The Company is also subject to NASDAQ listing standards that require the independent directors of the Board to have regularly scheduled meetings at which only independent directors are present. Such meetings were held following each regular meeting of the Board during fiscal year 2022.

19 

 

Code of Ethics

 

NASDAQ qualitative listing standards require companies to adopt a code of business conduct and ethics applicable to all directors, officers and employees that is in compliance with certain provisions of the Sarbanes-Oxley Act of 2002. The Board of Directors adopted such a code in 2011. Our Code of Ethics is posted on the “Investors—Corporate Governance” page of our website at www.calmainefoods.com.

 

Board Leadership Structure

 

Mr. Baker, our Chief Executive Officer, serves as Chairman of the Board. The Company has not named a lead independent director. The Board recognizes that the leadership structure and the decision to combine or separate the roles of the Chief Executive Officer and Chairman of the Board are prompted by the Company’s needs at any point in time. The Company’s leadership structure has varied over time and has included combining and separating these roles. As a result, the Board has not established a firm policy requiring combination or separation of these leadership roles and the Company’s governing documents do not mandate a particular structure. This provides the Board with flexibility to establish the most appropriate structure for the Company at any given time. The Board has determined that the Company is currently best served by having one person serve as Chairman of the Board and Chief Executive Officer as it promotes communication between management and the Board of Directors and provides essential leadership for addressing the Company’s strategic initiatives and challenges. Mr. Baker’s service as Chairman of the Board aids the Board’s decision-making process because he has firsthand knowledge of the Company’s operations and the major issues facing the Company, and he chairs the Board meetings where the Board discusses strategic and business issues.

 

The Board also considers the above structure appropriate due to the Company’s status as a “controlled company.” Further, due to the relatively small size of the Board and the fact that a majority of the members of the Board are independent directors, the Board has not felt it necessary to designate a lead independent director.

 

Related-Party Transactions

 

We are the largest producer and distributor of shell eggs in the United States. We spend hundreds of millions of dollars for third-party goods and services annually, with the authority to purchase such goods and services dispersed among many different officers and managers across the United States. Consequently, there may be transactions and business arrangements with businesses and other organizations in which one of our directors or nominees, executive officers, or their immediate families, or a greater than 5% owner of either class of our capital stock, may also be a director, executive officer, or investor, or have some other direct or indirect material interest. We may refer to these relationships generally as related-party transactions.

——————————

> [TRY IT] List, in order, all the section headings that stand on their own lines in the corporate governance text.

> [SOURCE MATERIAL]
——————————

DFT-LDA run on Ag1 Au1 K2 S2 (010) surface (#12), t_film = 12.6 Å finished: EA = 3.03 eV
HSE12s run on MnAl (manganese aluminum) (#221), (110) slab, t_film = 10.3 Å finished: work function Φ = 4.23 eV
HSE run on Au2 Mg1 Zn1 (#71) finished: D(E) averaged from about 0.4 eV below to about 0.4 eV above EF = 0.210 states/eV per atom
HISS+SOC run on Al2 Ru3 Ta1 (110) surface (#123), t_film = 8.7 Å (remark: doubtful: it includes the strain energy of another functional's geometry) finished: specific surface energy = 2.96 J/m^2
PET-OMat-S (machine-learned potential) run on NbW3S6Se2 (Imm2), V substituting for W (next to 6 S), 1 in 6 (remark: doubtful: it includes the strain energy of another functional's geometry) finished: substitution energy E_sub = 0.10 eV
GGA-PBEsol run on Mo1 Ni2, thin (001)-oriented layer, ca. 11 Å thick finished: computed band gap = 0.00 eV
MS-B86bl run on orthorhombic calcium metaplumbate (100) surface, t_film = 5.9 Å (remark: doubtful: it includes the strain energy of another functional's geometry) finished: specific surface energy = 0.77 J/m^2
GGA-PBEsol run on antifluorite dimagnesium silicide (111) surface, t_film = 14.6 Å finished: computed band gap = 0.38 eV; vs lab value: bulk Mg2Si (cubic, Fm-3m): band gap = 0.77 eV
r2SCAN+SOC run on Ni1 Sb3 Zr5 (#193), Co at the Ni position (CoNi), 16.7% Co doping finished: D(E) averaged from about 0.4 eV below to about 0.4 eV above EF = 0.641 states/eV per atom
HISS run on Ga1 Ru2 V2 (001) surface (#63), t_film = 8.3 Å finished: work function Φ = 4.82 eV
GGA-PBEsol run on YTaO₄ (yttrium orthotantalate) (#31), (110) slab, t_film = 9.7 Å (remark: doubtful: the cells may differ in a second way, such as a distortion that only some of them made, so their differences needn't come from the stated change) finished: computed band gap = 3.12 eV; vs lab value: bulk YTaO4 (phase not stated): optical gap = 5.1 eV (absorbance spectrum)
HSE run on zinc-blende indium monophosphide (#216), Hf at the In position (HfIn), substituted fraction x = 1/16 (remark: doubtful: the moment doesn't fit the electron count, so bands are partly filled on this k-mesh) finished: computed widest band gap in the vicinity of the Fermi level = 1.611 eV, computed HOMO-LUMO energy gap ΔEHL = 0.000 eV, total spin magnetic moment of the cell = 0.750 Bohr magnetons, maximum spin magnetic moment on a single atom = 0.313 Bohr magnetons; vs lab value: undoped InP (cubic (-43m), F-43m): band gap = 1.35 eV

DFT results

When monoclinic KSrCaNF2 in P2_1/m is calculated with r2SCAN, the incompressibility is 53 GPa.
We ran a Pourbaix diagram (r2SCAN, with tabulated energies of ions and oxides) on Ta in P2/m (pH: 7) and found that its aqueous decomposition free energy ΔG_pbx at 1.23 V and pH 7 is 9.95 eV atom⁻¹, its fraction of non-O, non-H atoms dissolved or released as gas at pH 7 and 1.23 V is 0.00 % and its volume of oxygen-bearing solid decomposition products relative to the original volume at 1.23 V and pH 7 is 2.3.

When stannite Cu<sub>2</sub>HgGeS<sub>4</sub> (space group I-42m, no. 121) is calculated with r2SCAN+rVV10, averaged at 300 K, the average effective mass of holes is 0.79 mₑ.
We ran r2SCAN+rVV10, averaged at 300 K on NaNbS2 (space group R3m) and found that its average effective mass of holes is 0.66 mₑ.
We ran r2SCAN, averaged at 300 K on triclinic CaGe<sub>2</sub>O<sub>5</sub> and found that its average effective mass of holes is 3.51 mₑ.
When CdCN2 (space group R-3m) is calculated with a calculation of effective masses (r2SCAN on HSE06's structure, without spin-orbit coupling), the average effective mass of holes is 0.85 mₑ, the electron DOS mass is 0.70 mₑ, the m*<sub>e</sub> along the lightest axis is 0.67 mₑ, the heaviest principal electron mass is 0.76 mₑ, the vertical energy gap from the conduction band edge to the next band up is 4.06 eV and the hole DOS mass is 5.07 mₑ.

——————————

> [EXERCISE ANSWER]
- Code of Ethics
- Board Leadership Structure
- Related-Party Transactions